## Your goal
Answer these questions from the excerpt about Tesla's EEO-1 report, giving a brief reply to each.
1. How many contractors, at minimum, did the federal data set on employee diversity cover?
2. In which state was Tesla's EEO-1 filed?
3. In what year did a shareholder resolution on releasing the report win the support of a majority of investors?

## Excerpt
===============
Earlier this year the federal government released a historic data set detailing employee diversity at more than 19,000 of its contractors, but Tesla was not among them.

A Tesla Model S sedan is plugged into a Tesla Supercharger electrical vehicle charging station in Falls Church, Virginia on Feb. 13, 2023.

Tesla’s EEO-1 was filed Tuesday in Illinois, which now requires that private businesses with more than 100 employees produce the report.

The release of Tesla’s EEO-1 report comes after years of pressure from investors.

In 2021, a shareholder resolution calling on Tesla to release its EEO-1 report won the support of a majority of investors. Tesla, which opposed the measure, declined to make it public.

In stating its opposition, Tesla said it already produces a diversity report that outlines its programs and goals.

“Tesla and the board are proud of the strides made so far,” the company told shareholders at the time.
===============
## Dataset extract
Calculations on HfGe3O8 (Amm2) with PBEsol yield a density of 7.003 g/cm³, a mean distance to the nearest neighbour of 1.851 Å, a lattice constant a of 3.632 Å, a lattice constant b of 6.112 Å, a lattice constant c of 11.20 Å and a mean distance from the Ge site to its 4 nearest neighbours of 1.866 Å.
With PBEsol, we obtain for Co₆CuAl intermetallic (P4/mmm) a density of 8.509 g/cm³, a mean distance to the nearest neighbour of 2.461 Å, a lattice constant a of 3.496 Å, a lattice constant c of 7.090 Å and a mean distance from the Co site to its 12 nearest neighbours of 2.484 Å.
Calculations on ScVO2Se2 (P-6m2) with PBE+D3(BJ) yield a density of 5.385 g/cm³, a mean distance to the nearest neighbour of 2.364 Å, a lattice constant a of 2.919 Å, a lattice constant c of 11.95 Å and a mean distance from the Sc site to its 12 nearest neighbours of 2.813 Å.
Calculations on B2 NbRu (Pm3̄m) with PBEsol yield a density of 10.44 g/cm³, a mean distance to the nearest neighbour of 2.716 Å, a lattice constant a of 3.137 Å and a mean distance from the Ru site to its 8 nearest neighbours of 2.716 Å. Measurements on it find a = 3.176 Å (β austenite, B2, high-temperature phase).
===============
## Answer section
1. More than 19,000
2. Illinois
3. 2021